Child welfare investigators in Costa Rica said the Wwasps academy used beatings, physical restraints, emotional abuse and isolation.

Although Wwasps claims to help troubled teens, the one in Costa Rica turned out to have no classes, no teachers, not even staff who spoke English–despite the fact that the students all came from the U.S. The academy, housed in an old hotel, was so overcrowded that nine girls were living in one small room.

Such private schools are supposed to offer an alternative in education for youth in difficulty. In reality, Lichfield and others running such schools make money off the idea that what children lack in the schools is discipline. The "tuition" is $30,000 a year–whether paid by parents or by a juvenile court which sends children to such places.

This scam is based on the claim that a child’s difficulties can be turned around if the schools act with what is called "tough love." "Tough love" by beating and depriving a child of education? That’s child abuse.

But such attitudes lie behind much of what is called the juvenile justice system. In several states, teen "boot camps" have been set up for young people showing what the courts call "behavior problems" in or outside the school system. Like the Wwasps academies, these boot camps offer no real education. They are simply a form of imprisonment practicing physical, mental and emotional abuse.

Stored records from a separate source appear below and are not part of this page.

Estimates, from a fitted model

Columns: ML-estimated fundamental gap [eV]; ML-estimated bulk modulus [GPa]; ML-estimated average volume per atom [Å³]; ML-estimated Debye temperature [K]
LiCo0.72Mn1.28O4 | 1.5 113 9.83 506
SbTa9O25 | 4.1 189 12.59 351
YHO2 | 5.8 103 11.12 473
ZnGeS3 | 3.0 35.0 21.4 271
Mg7GeP6 | 1.8 60 20.4 432
Na0.8Li1.2Se | 3.4 31.3 20.3 335
Ag2CdSnS4 | 1.8 51 24.2 204
Rb3TeAu3I16 | 1.2 12.0 41.5 97.6
Nb2.8Mo0.2Br8 | 0.49 23.9 26.0 173
MgAl4NiSe8 (space group No. 81) | 2.1 45.2 23.4 259
In0.24Ga0.76P | 2.2 82 21.5 400
Sn0.92B0.08O2 | 3.9 209 11.64 529
Hf0.5Nb1.5N3.03O0.12 | 1.5 270 10.96 552
CSe2.8S11.2 | 2.7 10.2 25.5 168
Y3WCl3O6 | 3.7 112 14.49 368
Mg0.6Mn0.4GeN2 | 2.9 159 12.02 577
Ba4Ga12Cu2SnSe25 | 2.0 38.7 26.1 220
Rb2CdSi3Se8 | 2.8 20.6 28.9 173
NiIn2Se4 | 1.0 36.0 24.7 184
Er2CuS4 | 1.6 80 21.4 261
Rb2HfCl6 | 5.3 14.6 29.1 161
SrLiBiO3 | 3.0 48.7 15.40 270
Zn0.7Cu0.3S | 2.2 81 19.01 325
Na3ZnB5O3.4S6.6 | 3.7 25.3 18.29 299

Lichfield may have opened schools outside the U.S. thinking that he could get away with more in other countries. The Costa Rican and Mexican authorities investigated and acted, while U.S. authorities in four states where Wwasps academies exist have been unwilling to do so. They don’t wish to interfere with "private enterprise."

American capitalist society is more and more willing to imprison and beat children than to give them an education they won’t want to rebel against. It’s turning the clock back a century or more.